## [Problem details]
Everything from the line containing "μB (for Fe) |" through the line containing "Bi2 C2 K2 Na2" should be repeated exactly, and nothing else from the data.

═════ Information shown

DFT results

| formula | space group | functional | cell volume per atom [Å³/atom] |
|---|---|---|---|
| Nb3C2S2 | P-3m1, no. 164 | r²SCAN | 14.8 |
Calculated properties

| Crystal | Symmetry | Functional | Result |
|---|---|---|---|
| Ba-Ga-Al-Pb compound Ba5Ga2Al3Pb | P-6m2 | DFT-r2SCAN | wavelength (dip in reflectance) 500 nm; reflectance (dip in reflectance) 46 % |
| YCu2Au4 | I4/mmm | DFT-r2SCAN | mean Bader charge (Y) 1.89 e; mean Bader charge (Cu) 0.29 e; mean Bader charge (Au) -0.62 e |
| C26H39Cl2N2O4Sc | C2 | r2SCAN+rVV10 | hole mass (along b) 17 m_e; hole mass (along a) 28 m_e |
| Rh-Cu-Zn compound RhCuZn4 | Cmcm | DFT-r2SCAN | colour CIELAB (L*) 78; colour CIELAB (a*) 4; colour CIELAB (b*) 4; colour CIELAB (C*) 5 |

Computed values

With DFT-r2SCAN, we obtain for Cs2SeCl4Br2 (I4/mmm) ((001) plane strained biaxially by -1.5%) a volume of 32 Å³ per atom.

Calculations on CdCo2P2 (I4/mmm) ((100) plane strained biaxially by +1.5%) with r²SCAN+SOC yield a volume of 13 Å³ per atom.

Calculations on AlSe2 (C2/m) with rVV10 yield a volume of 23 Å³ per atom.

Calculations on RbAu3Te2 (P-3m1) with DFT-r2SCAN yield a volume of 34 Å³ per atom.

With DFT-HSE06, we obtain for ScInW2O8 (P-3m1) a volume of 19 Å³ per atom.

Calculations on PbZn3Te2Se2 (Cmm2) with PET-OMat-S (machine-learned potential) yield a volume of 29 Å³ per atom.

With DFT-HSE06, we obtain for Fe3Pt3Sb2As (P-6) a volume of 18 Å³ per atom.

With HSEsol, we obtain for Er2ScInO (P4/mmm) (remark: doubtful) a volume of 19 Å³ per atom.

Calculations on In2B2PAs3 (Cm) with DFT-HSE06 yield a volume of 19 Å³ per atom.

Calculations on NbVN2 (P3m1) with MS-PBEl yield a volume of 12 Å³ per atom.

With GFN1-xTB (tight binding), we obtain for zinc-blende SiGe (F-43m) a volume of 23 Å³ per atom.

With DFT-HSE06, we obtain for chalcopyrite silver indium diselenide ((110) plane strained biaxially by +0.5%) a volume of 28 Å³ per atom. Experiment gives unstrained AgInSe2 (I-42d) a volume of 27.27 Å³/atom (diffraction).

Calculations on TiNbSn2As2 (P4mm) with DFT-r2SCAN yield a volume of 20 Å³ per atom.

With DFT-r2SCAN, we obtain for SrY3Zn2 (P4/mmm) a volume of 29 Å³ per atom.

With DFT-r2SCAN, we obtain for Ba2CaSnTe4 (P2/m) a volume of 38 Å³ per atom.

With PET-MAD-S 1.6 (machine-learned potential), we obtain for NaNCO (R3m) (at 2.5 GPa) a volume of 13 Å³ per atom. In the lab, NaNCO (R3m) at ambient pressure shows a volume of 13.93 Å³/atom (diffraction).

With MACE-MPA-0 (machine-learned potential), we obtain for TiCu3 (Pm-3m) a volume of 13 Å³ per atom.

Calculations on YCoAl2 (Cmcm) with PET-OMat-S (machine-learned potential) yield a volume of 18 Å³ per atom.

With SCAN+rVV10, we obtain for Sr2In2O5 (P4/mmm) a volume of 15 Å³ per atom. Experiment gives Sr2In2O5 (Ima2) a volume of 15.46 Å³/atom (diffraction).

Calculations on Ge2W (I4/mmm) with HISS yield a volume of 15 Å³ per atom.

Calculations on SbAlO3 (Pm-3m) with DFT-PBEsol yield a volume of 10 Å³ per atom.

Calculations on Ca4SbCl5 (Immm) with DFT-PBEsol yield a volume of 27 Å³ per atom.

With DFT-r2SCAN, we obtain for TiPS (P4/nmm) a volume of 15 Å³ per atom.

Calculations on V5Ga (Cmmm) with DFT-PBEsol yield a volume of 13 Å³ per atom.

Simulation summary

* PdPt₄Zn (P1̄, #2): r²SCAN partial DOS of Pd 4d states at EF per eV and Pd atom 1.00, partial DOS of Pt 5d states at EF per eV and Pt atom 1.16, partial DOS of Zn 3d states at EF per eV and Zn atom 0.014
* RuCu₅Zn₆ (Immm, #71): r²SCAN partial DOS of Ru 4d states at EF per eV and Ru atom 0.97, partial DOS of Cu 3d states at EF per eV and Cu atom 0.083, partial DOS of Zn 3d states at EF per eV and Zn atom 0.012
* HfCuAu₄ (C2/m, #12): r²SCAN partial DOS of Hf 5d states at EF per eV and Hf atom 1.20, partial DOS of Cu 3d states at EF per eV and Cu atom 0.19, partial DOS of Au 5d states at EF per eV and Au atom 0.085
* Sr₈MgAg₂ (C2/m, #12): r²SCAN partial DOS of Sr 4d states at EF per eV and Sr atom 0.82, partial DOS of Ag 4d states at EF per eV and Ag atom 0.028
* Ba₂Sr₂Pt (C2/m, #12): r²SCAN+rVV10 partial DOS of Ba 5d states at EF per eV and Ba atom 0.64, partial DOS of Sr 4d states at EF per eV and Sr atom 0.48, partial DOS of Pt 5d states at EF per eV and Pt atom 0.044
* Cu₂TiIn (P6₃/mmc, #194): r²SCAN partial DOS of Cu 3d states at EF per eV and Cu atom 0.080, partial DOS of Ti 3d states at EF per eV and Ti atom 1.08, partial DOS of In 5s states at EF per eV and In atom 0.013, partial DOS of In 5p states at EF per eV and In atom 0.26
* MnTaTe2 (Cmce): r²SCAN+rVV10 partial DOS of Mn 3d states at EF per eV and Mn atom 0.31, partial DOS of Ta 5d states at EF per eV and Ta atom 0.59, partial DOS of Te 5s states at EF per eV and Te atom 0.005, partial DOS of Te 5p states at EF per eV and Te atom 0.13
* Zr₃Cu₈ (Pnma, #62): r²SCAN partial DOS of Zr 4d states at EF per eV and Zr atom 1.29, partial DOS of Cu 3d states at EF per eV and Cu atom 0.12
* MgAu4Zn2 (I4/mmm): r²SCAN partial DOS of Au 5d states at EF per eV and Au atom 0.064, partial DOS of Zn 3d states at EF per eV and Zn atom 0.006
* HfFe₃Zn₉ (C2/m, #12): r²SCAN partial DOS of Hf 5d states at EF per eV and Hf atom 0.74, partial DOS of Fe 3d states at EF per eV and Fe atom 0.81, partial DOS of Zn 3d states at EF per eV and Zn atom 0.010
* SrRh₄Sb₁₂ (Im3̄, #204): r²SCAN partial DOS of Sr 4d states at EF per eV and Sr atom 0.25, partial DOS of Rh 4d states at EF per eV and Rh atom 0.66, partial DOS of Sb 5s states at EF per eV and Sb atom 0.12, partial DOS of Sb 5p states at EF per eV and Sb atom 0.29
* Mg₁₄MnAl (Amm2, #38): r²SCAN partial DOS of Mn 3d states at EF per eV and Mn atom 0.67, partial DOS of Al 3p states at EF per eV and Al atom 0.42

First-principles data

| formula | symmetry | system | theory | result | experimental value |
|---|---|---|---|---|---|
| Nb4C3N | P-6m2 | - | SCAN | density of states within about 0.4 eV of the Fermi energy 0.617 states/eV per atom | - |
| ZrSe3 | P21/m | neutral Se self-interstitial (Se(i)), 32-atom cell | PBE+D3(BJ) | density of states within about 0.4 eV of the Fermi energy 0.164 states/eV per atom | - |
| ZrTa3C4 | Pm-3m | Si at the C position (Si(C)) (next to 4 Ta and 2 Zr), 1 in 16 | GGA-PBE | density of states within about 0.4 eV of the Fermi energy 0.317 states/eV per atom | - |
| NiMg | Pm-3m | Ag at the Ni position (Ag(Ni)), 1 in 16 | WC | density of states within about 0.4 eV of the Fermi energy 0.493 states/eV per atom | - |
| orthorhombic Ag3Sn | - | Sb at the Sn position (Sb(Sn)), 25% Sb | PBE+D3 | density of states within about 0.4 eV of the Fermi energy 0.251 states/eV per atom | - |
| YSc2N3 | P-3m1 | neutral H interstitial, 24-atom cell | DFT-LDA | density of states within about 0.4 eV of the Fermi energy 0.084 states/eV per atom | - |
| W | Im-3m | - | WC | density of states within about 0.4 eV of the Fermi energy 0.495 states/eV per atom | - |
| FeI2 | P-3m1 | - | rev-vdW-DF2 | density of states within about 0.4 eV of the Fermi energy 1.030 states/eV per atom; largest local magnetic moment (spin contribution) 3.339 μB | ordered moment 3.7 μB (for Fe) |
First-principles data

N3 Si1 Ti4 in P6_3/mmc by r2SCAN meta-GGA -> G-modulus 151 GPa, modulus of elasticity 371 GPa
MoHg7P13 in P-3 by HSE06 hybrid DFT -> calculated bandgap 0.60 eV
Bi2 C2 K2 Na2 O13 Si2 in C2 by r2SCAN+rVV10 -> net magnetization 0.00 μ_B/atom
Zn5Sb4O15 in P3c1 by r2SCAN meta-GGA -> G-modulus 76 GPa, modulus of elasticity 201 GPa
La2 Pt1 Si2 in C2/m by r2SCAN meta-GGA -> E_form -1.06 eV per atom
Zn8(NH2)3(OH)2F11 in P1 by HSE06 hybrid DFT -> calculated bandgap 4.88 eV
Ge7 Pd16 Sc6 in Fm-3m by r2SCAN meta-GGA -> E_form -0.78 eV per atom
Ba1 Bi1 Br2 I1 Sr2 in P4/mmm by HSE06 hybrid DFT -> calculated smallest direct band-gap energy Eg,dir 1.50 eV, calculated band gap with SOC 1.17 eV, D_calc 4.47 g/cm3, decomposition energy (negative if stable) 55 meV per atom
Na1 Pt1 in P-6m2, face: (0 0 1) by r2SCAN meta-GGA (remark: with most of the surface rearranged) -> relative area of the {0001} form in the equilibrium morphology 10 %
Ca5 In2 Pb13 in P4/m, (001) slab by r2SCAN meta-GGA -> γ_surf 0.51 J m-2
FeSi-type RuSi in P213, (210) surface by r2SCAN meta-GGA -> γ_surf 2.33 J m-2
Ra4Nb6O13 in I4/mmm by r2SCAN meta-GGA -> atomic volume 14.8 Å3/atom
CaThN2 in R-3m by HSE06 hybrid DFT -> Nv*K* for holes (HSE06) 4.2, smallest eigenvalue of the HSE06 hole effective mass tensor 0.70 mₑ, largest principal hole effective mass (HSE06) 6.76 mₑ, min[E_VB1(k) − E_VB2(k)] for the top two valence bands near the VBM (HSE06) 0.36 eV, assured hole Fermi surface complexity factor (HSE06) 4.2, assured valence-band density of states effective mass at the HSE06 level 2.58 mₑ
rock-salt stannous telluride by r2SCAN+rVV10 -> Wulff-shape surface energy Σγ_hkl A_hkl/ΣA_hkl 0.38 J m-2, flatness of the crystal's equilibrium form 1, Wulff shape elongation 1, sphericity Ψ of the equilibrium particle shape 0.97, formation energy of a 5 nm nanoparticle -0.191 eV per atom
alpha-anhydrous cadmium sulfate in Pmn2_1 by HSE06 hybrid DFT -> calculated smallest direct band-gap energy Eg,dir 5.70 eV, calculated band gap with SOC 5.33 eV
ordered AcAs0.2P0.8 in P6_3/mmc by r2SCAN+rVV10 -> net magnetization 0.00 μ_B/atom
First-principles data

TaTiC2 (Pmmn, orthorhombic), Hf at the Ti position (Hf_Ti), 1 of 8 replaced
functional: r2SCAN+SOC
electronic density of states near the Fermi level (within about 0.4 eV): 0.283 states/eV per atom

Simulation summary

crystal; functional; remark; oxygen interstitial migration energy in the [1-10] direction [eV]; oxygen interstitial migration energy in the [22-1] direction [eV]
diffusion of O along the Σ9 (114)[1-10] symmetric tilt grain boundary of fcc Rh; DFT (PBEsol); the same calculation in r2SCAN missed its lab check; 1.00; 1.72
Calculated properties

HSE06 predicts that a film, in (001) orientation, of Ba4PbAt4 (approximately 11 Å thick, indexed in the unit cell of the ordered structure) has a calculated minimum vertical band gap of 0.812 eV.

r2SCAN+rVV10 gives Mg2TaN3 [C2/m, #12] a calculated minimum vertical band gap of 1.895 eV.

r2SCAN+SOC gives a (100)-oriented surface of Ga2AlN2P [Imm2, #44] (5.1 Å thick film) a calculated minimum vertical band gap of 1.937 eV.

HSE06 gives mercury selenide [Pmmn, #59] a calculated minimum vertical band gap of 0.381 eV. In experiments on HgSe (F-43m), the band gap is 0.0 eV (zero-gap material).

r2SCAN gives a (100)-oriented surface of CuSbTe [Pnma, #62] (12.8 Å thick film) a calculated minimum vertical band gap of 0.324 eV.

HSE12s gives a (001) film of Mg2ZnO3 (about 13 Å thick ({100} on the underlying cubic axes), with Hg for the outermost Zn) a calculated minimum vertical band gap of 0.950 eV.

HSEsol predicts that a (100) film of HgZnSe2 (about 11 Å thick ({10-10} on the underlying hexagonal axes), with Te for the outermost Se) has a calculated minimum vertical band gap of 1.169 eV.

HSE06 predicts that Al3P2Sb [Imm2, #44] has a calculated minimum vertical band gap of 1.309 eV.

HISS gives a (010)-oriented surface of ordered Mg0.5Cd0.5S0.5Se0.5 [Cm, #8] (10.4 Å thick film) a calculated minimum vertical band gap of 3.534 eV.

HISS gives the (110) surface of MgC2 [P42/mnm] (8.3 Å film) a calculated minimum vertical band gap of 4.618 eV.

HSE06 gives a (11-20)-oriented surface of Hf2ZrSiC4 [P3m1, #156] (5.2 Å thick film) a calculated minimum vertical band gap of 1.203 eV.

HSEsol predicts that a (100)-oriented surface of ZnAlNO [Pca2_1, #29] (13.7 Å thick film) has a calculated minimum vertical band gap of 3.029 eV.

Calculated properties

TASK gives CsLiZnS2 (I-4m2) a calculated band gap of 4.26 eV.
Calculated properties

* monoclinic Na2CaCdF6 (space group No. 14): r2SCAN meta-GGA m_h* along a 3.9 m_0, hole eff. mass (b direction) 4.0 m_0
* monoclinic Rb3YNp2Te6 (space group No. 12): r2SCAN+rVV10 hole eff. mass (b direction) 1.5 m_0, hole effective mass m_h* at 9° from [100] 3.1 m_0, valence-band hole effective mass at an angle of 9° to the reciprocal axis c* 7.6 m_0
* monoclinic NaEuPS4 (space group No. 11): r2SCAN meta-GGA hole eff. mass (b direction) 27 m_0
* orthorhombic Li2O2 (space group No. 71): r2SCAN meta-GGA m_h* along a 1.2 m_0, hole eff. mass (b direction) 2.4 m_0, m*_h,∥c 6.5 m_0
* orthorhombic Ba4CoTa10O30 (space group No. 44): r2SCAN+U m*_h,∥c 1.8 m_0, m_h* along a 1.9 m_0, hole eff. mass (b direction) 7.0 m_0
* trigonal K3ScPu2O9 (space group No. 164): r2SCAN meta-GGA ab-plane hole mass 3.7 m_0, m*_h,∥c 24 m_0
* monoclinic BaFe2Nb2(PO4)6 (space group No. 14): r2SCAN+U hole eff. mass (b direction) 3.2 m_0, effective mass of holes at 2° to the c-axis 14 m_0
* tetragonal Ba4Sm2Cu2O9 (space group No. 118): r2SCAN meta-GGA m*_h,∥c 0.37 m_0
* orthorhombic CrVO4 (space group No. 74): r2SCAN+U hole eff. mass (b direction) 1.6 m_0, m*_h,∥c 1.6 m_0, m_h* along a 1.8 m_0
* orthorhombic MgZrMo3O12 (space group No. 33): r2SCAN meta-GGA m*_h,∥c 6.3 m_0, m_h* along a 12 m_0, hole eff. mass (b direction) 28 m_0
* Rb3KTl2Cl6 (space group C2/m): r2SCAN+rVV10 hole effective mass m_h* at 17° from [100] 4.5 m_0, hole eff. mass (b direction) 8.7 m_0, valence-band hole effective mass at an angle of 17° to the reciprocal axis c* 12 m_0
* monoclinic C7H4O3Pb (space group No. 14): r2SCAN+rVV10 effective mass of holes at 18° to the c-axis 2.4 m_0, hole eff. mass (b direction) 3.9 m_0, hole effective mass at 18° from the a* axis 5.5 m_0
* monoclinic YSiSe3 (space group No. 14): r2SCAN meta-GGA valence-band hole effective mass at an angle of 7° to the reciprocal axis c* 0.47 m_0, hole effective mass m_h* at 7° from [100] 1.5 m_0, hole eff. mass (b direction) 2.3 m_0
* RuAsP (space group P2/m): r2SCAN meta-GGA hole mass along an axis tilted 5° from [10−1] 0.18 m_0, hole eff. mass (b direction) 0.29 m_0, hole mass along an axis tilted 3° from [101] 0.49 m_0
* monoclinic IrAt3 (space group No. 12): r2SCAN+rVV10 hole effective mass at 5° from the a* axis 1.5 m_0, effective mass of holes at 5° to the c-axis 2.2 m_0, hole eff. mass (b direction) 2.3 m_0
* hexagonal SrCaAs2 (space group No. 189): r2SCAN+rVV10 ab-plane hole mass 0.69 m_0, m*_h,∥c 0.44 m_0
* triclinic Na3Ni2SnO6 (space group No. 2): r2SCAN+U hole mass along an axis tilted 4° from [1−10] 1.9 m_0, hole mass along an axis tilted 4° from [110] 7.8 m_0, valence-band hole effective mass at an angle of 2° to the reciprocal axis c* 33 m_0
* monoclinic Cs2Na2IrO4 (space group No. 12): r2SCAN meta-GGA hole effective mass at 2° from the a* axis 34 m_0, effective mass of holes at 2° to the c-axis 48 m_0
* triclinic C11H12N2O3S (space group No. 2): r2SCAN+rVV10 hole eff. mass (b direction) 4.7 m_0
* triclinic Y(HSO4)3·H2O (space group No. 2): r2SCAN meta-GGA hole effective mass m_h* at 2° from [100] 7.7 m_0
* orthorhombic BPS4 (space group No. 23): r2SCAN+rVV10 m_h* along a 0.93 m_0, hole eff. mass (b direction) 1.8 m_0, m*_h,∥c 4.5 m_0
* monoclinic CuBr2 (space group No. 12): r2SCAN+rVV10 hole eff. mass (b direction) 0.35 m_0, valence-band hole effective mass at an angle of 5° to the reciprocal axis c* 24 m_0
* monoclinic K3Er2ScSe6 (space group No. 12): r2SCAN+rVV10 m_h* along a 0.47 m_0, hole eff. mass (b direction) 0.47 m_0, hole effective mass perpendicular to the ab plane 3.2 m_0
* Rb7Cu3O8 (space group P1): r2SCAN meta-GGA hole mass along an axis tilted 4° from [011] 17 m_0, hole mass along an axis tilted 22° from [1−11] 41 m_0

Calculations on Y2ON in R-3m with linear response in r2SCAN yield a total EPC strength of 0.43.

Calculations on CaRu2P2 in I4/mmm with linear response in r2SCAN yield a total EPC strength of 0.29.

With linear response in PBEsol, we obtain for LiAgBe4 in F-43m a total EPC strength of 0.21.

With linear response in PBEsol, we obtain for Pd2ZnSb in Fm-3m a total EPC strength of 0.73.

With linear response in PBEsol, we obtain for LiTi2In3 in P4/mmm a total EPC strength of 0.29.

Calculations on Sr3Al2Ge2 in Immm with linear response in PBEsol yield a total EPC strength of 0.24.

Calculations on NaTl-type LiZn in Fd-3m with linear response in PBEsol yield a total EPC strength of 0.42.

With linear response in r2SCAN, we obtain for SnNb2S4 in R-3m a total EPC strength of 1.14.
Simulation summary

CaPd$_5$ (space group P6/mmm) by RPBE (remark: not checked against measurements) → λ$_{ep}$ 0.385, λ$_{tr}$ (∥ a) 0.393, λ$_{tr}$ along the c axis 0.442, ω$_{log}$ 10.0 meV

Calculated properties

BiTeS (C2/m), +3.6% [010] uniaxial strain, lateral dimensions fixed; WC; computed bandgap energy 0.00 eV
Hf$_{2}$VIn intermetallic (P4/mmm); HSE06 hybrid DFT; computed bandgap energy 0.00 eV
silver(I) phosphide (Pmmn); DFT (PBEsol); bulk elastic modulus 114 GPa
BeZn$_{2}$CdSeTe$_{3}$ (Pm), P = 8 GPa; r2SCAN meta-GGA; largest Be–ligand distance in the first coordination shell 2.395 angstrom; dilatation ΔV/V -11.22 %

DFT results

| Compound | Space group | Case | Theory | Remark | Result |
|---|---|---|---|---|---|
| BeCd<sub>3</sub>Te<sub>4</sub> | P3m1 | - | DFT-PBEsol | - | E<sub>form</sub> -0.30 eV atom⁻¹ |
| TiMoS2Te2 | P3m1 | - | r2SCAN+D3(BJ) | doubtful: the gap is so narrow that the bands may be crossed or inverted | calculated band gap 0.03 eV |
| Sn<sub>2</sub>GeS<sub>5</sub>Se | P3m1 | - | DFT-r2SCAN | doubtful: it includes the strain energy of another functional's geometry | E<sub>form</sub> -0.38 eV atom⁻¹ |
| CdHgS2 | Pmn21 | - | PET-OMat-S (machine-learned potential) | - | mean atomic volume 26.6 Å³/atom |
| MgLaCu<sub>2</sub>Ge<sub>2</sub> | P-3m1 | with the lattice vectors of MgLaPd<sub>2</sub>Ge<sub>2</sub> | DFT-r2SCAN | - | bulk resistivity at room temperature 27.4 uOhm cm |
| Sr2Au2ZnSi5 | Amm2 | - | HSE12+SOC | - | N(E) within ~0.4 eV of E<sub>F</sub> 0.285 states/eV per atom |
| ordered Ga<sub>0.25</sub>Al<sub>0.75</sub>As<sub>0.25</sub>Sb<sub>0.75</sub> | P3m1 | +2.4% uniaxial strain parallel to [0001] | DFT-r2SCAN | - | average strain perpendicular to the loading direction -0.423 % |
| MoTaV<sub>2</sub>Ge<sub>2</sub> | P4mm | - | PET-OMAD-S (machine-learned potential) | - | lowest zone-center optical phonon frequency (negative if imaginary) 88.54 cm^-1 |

══════════

## [Written solution]
| FeI2 | P-3m1 | - | rev-vdW-DF2 | density of states within about 0.4 eV of the Fermi energy 1.030 states/eV per atom; largest local magnetic moment (spin contribution) 3.339 μB | ordered moment 3.7 μB (for Fe) |
First-principles data

N3 Si1 Ti4 in P6_3/mmc by r2SCAN meta-GGA -> G-modulus 151 GPa, modulus of elasticity 371 GPa
MoHg7P13 in P-3 by HSE06 hybrid DFT -> calculated bandgap 0.60 eV
Bi2 C2 K2 Na2 O13 Si2 in C2 by r2SCAN+rVV10 -> net magnetization 0.00 μ_B/atom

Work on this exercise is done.